Role of species identity in plant invasions: experimental test using Imperata cylindrica

The role of species richness, functional diversity and species identity of native Florida sandhill understory species were tested with Imperata cylindrica, an exotic rhizomatous grass, in mesocosms. I. cylindrica was introduced 1 year after the following treatments were established: a control with no native species, five monocultures, a grass mix treatment, a forb mix treatment, and a 3-species treatment and a 5-species treatment. Monthly cover, final biomass, root length, root length density (RLD) and specific root length (SRL) of all species were determined for one full growing season.
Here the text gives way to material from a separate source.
Simulation summary

When BiCoLa3 (R-3m) is calculated with DFT (r2SCAN), the lattice constant a is 7.520 Å, the lattice constant c is 9.205 Å, the density is 7.565 g/cm³, the mean distance to the nearest neighbour is 2.878 Å and the mean distance from Co to its 6 nearest neighbours is 2.658 Å. We ran vdW-DF-cx on Sc-site vanadium (site 3 of 3) in B-type Sc2O3 (sublattice concentration 1/12) and found that its net spin moment of the cell is 2 μB and its largest spin moment on one atom is 1.709 μB. We ran DFT (r2SCAN) on Al-site Hg (Hg_Al) (next to 6 Al and 8 Cu) in Al4Cu3Co (P4/mmm) (sublattice concentration 1/16) and found that its density of states within about 0.4 eV of the Fermi level is 0.200 states/eV per atom, its spin polarisation near the Fermi level is 3.35 %, its net spin moment of the cell is 2.669 μB and its largest spin moment on one atom is 0.848 μB. When Si-site Pt (Pt_Si) in SiS2 (P2_1/c) (sublattice concentration 1/12) is calculated with PET-OMat-S+D3(BJ) (machine-learned potential), the substitution energy is 3.5 eV. When Mg-site Hf (Hf_Mg) in MgGeP2 (I-42d) (sublattice concentration 1/8) is calculated with PET-OMat-S (machine-learned potential), the substitution energy is 0.9 eV. When a (001)-oriented surface of Cu4Ag (P4/nmm) (t_film = 17.1 Å) is calculated with hybrid DFT (HSE06) (remark: doubtful), the work function is 4.4 eV. When SrBa5S4O2 (C2/m) is calculated with SevenNet-0 (machine-learned potential), the elastic Debye temperature is 255.5 K. We ran SevenNet-l3i5 (machine-learned potential) on the (001) surface of Ba2CuO4 (I4/mmm) (12.8 Å film) and found that its surface energy is 0.3 J/m². We ran PET-OMAD-S+D3(BJ) (machine-learned potential) on V2SrO6 (C2/m) and found that its volume is 12 Å³ per atom. When V2SrO6 (Pnma) is measured, the volume is 12.49 Å³/atom (diffraction). We ran DFT (r2SCAN) on Li-site Mg (Mg_Li) in layered RhLiO2 (R-3m) (sublattice concentration 1/13) and found that its substitution energy is 0.3 eV. When a neutral S vacancy in MgHg4STe4 (Imm2) (50-atom cell, from the pure elements) is calculated with DFT (r2SCAN), the formation energy is 1.7 eV. We ran HISS on a (010)-oriented surface of CdAg2GeSe3Te (Cm) (t_film = 4.2 Å) and found that its computed band gap is 2.8 eV. We ran hybrid DFT (HSE06) on NiPS (P2_1/c) and found that its computed band gap is 0.0 eV. When PbGaV4 (P4/mmm) is calculated with DFT (r2SCAN), the volume is 15 Å³ per atom. We ran DFT (r2SCAN) on a (100)-oriented surface of Ni4Pd3Co (I4/mmm) (t_film = 9.2 Å) and found that its magnetic moment is 0.8 μB per atom. When Mn-site Co (Co_Mn) in MnInCu2Se4 (I-42m) (sublattice concentration 1/4) is calculated with DFT (LDA) (remark: doubtful: it includes the strain energy of another functional's geometry), the substitution energy is 0.6 eV. We ran PET-OMat-S (machine-learned potential) on a neutral missing Pt atom (v_Pt) in GaPt2Mg (P6_3/mmc) (vs. pure elements, 32 atoms/cell) and found that its formation energy is 1.2 eV. When Au-site Pt (Pt_Au) (next to 2 Au and 10 Cu) in Cu13Au3 (Amm2) (sublattice concentration 1/6) is calculated with PET-OMat-S (machine-learned potential), the substitution energy is -0.4 eV. We ran DFT (r2SCAN) on a (100) film of Sn2NiAuBa (thickness ≈ 9 Å, indices referred to the ordered cell, In substituted for the outermost Sn) and found that its density of states within about 0.2 eV of the Fermi level is 0.575 states/eV per atom. We ran hybrid DFT (HSE06) on a (11-20)-oriented surface of NbHfVC3 (P3m1) (t_film = 7.8 Å) and found that its work function is 3.6 eV. When a (101)-oriented surface of NiPtTa4 (P4/mcc) (t_film = 7.8 Å) is calculated with r2SCAN+rVV10, the work function is 4.5 eV. We ran PBEsol+DMFT on neutral interstitial N (N_i) in VTi3Te8 (R-3m) (calculated in a cell of 24 atoms) and found that its largest lasting moment of a d shell in the paramagnet is 1.674 μB and its largest instantaneous moment of a d shell is 2.380 μB. We ran DFT (r2SCAN) on La3RhAl3Sn2 (P-62m) and found that its formation energy is -0.8 eV per atom. We ran DFT (PBEsol) on Zr2TiNbN4 (P4mm) and found that its elastic constant C33 is 577.1 GPa, its elastic constant C44 is 121.0 GPa, its Poisson's ratio (Hill average) is 0.257, its longitudinal speed of sound in a polycrystal is 8.347 km/s, its transverse speed of sound in a polycrystal is 4.777 km/s and its elastic Debye temperature is 712.2 K.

There was a significant negative linear relationship between the cover of native species and I. cylindrica (r ² = 0.59, P = 0.01) and a negative logarithmic relationship between the biomass of native species and I. cylindrica (r ² = 0.70, P = 0.003). There was no diversity–invasibility relationship. Grasses proved to be the most resistant functional group providing resistance alone and in mixed functional communities. Repeated measures analysis demonstrated that treatments including Andropogon virginicus were the most resistant to invasion over time (P < 0.001). Significantly greater root length (P = 0.002), RLD (P = 0.011) and SRL (P < 0.001) than all of the native species and I. cylindrica in monocultures and in mixed communities made A. virginicus successful. The root morphology characteristics allowed it to be a great competitor belowground where I. cylindrica was most aggressive. The results suggest that species identity could be more important than species or functional richness in determining community resistance to invasion.